By George Chambers
BILLINGS, Mont. — My parents, wife and I are the fifth- and sixth-generation owners of 27 Cattle Co., in Carrollton, Ga. Our young son will hopefully become the seventh. This is not inevitable.
Unless we restore the opportunity for profitability in our cattle industry, our son will likely choose a different career. It is our generation’s responsibility to restore competition to our industry so the next generation will have an opportunity to profit within this, our industry of choice.
Hog and poultry producers already traveled the road cattle producers now travel. After consolidating into mega-plants, leaving producers with few marketing options, hog and poultry packers offered production contracts to some producers, allowing them to stay in business.
Hundreds of thousands of hog producers, who were not invited into a production contract or who refused to trade their independence for one, exited the hog industry. Since 1980, the number of U.S. hog operations shrank from 667,000 to only 67,000.
The number of U.S. cattle operations also shrank, falling by about 625,000.
However, there were more cattle producers when the exodus started, so despite losing 40 percent of our operations, 900,000 exist today. This number can sustain a competitive market, provided the industry takes steps to halt its decline.
What fuels this exodus of cattle operations is the machine that decimated the once independent hog and poultry industries — market control by the highly concentrated meatpacking sector.
The packers’ strategy to capture control over the supply chain is simple and effective. Here’s how it works:
As captive supplies grow, the open market becomes too thin to function properly, and the value of slaughter-ready cattle falls, leading to a reduction in calf prices and prices for all classes of cattle.
This is good for packers, but signifies the beginning of the end for independent producers. This is why we must pass the prohibition on packer ownership of livestock in the 2007 farm bill. It will minimize the large packers’ ability to restrict producer access to the market and lower cattle prices.
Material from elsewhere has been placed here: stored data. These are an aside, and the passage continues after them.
First-principles data

ZrScHg6 (space group P-6m2), neutral Sc-on-Hg antisite (site 1 of 2), 24-atom cell | DFT (PBEsol) | density of states N(E) averaged over approximately E_F ± 0.4 eV: 0.599 states/eV per atom
zinc-blende ZnS (space group F-43m) | DFT (PBE) | a-axis length: 5.436 Å | ρ: 4.028 g/cm3 | average nearest-neighbor distance: 2.354 Å | mean interatomic distance between sulfur and its 4 nearest neighbouring atoms: 2.354 Å; vs expt.: a = 5.41 Å (quoted from Landolt-Börnstein), density = 4.087 g/cm³ (cubic (-43m), single crystal)
1T-HfS2 (space group P-3m1), sheet, 3 layers | optB88-vdW | electron affinity (EA): 5.42 eV
YbMg2Bi2 (space group P-3m1), under -1.2% of biaxial strain in the (0001) plane | DFT (PBE) (remark: 4f levels left out) | computed width of the largest electronic gap close to E_F: 0.454 eV | computed ε(lowest unoccupied) − ε(highest occupied): 0.454 eV; vs expt.: unstrained YbMg2Bi2 (P-3m1): band gap = 0.2 eV (powder, thermal gap from Arrhenius fit of intrinsic resistivity)
(100) orthorhombic ordered Ga₀.₄Al₀.₆As surface (space group Imm2), 6.1-Å-thick slab | SevenNet-0 (machine-learned potential) | γ_surf: 0.58 J m-2
Al3NPSb (space group Cm), neutral P interstitial, 36-atom cell | DFT (r2SCAN) | density of states N(E) averaged over approximately E_F ± 0.4 eV: 0.114 states/eV per atom
Li2TaNbO6 (space group Amm2) | DFT (PBE) | lowest Γ-point phonon frequency excluding acoustic modes (imaginary reported as negative): 72.91 cm⁻¹ | average ε_∞: 3.301 | mean long-wavelength refractive index: 1.817
tetragonal MgF₂ | r²SCAN+D4 | ε(0): 5.1; vs expt.: static permittivity = 5.5
(110) orthorhombic TiMoSi₄ surface (space group F222), 6.1-Å-thick slab | DFT (PBE) | average nearest-neighbor distance: 2.448 Å | slab thickness d between the centres of the outermost atoms: 5.564 Å | shortest interatomic contact: 2.365 Å
CdZnSeTe (space group R3m), (11-20) surface, 8.6 Å film | DFT (r2SCAN) | average nearest-neighbor distance: 2.514 Å | slab thickness d between the centres of the outermost atoms: 6.917 Å | shortest interatomic contact: 2.383 Å
monoclinic Fe₆Co₄NiPt (space group C2/m) | DFT (PBE) | magnetic moment: 1.99 μB/atom
(11-20) rhombohedral Ca₂NI surface (space group R-3m), 5.6-Å-thick slab | RPBE (remark: doubtful: it includes the strain energy of another functional's geometry) | γ_surf: 0.47 J m-2
trigonal Ta₂NbN₃ (space group P3), Pb on the Nb site (PbNb) (3-fold site), 1 of 6 replaced | DFT (PBEsol) | substitution energy: 5.44 eV
(010) orthorhombic AlH₃ surface (space group Pnnm), 7.3-Å-thick slab | DFT (PBEsol) (remark: doubtful: the cells may differ in a second way, such as a distortion that only some of them made, so their differences needn't come from the stated change) | computed E_g^dir: 2.613 eV; vs expt.: bulk AlH3 (R-3c): optical gap = 3.72 eV (powder, UV-vis diffuse reflectance absorption edge)
Pt3S2Se4 (space group P3m1), Sb substituting for S (site 1 of 2), 1 in 8 | DFT (PBEsol) | density of states N(E) averaged over approximately E_F ± 0.4 eV: 0.229 states/eV per atom
tetragonal CoIr (space group P4/nmm), Mn on the Ir site (MnIr) (next to 4 Co and 8 Ir), doped with 25% manganese | DFT (PBE) | density of states N(E) averaged over approximately E_F ± 0.4 eV: 1.257 states/eV per atom | spin polarization near the Fermi level: -31.17 % | net spin magnetisation per cell: 9.366 μ_B | largest local spin magnetic moment μ_spin: 2.693 μ_B
galena (PbS) (space group Fm-3m), (001) surface, 9.0 Å film | DFT (PBE) | average nearest-neighbor distance: 2.902 Å | slab thickness d between the centres of the outermost atoms: 5.839 Å | shortest interatomic contact: 2.885 Å
(100) orthorhombic Ag₂S surface (space group Cmcm), 4.6-Å-thick slab | DFT (PBE) | valence band maximum below the vacuum level: 5.67 eV
(11-20) trigonal SnSi₂Ge₃ surface (space group P3m1), H-capped slab of thickness 8.2 Å | DFT (PBE) | valence band maximum below the vacuum level: 4.56 eV
monoclinic ordered Sn₀.₁₂₅Ge₀.₁₂₅Si₀.₇₅O₂ (space group C2/m) | SevenNet-0+D3(BJ) (machine-learned potential) | compression modulus: 269 GPa
YTaW4 (space group F-43m), Nb substituting for Ta, 1 in 4 | PET-OMat-S (machine-learned potential) | substitution energy: 0.02 eV
monoclinic ordered In₀.₂Ga₀.₄Al₀.₄P₀.₂As₀.₈ (space group Cm) | PET-OMAD-S (machine-learned potential) | shear modulus (VRH average): 34.18 GPa | Hill Young's modulus E_H: 87.25 GPa | maximum phonon frequency at Γ (simulation cell): 406.8 cm⁻¹ | energy relative to the composition-weighted average of In₃Al₂PAs₄ and Ga₃Al₂PAs₄ in their Cm forms: 6.282 meV per atom
hexagonal WSiC₂ (space group P6₃mc), neutral Si on the C site (SiC) (3-fold site), 32-atom cell, chemical potentials of the pure elements | DFT (PBE) | energy of formation: 2.63 eV
(001) orthorhombic Cu₂MnSn surface (space group Cmcm), 6.5-Å-thick slab | DFT (PBEsol) | magnetic moment: 0.96 μB/atom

I’ve had first-hand experience in not being able to timely market slaughter-ready cattle, even while packers complained of insufficient cattle supplies.
After 20 years of retaining ownership of my cattle, and in the wake of tight supplies, I shipped two loads of cattle to Iowa for feeding. When the cattle were slaughter ready, I put them on the show list and awaited bidding to begin.
No bids came. After two weeks, no bids came. But my feed bill kept growing.
After four weeks, I bit the bullet and shipped my cattle to an auction yard in Ohio. There, my Choice and Prime quality cattle, which yield graded 2 and 3, were purchased by one of the few remaining independent packers.
It is time to limit the packers’ use of market-restricting and price-depressing captive supplies, particularly since JBS-Brazil is trying to further concentrate the packing industry.
Cattle producers and consumers should call Congress and urge passage of the prohibition on packer ownership of livestock in the 2007 farm bill. This will help restore competition and preserve the opportunity for independent cattle producers to remain independent.
(The author is R-CALF USA Region IX director representing Georgia, Alabama, Florida, North Carolina and South Carolina.)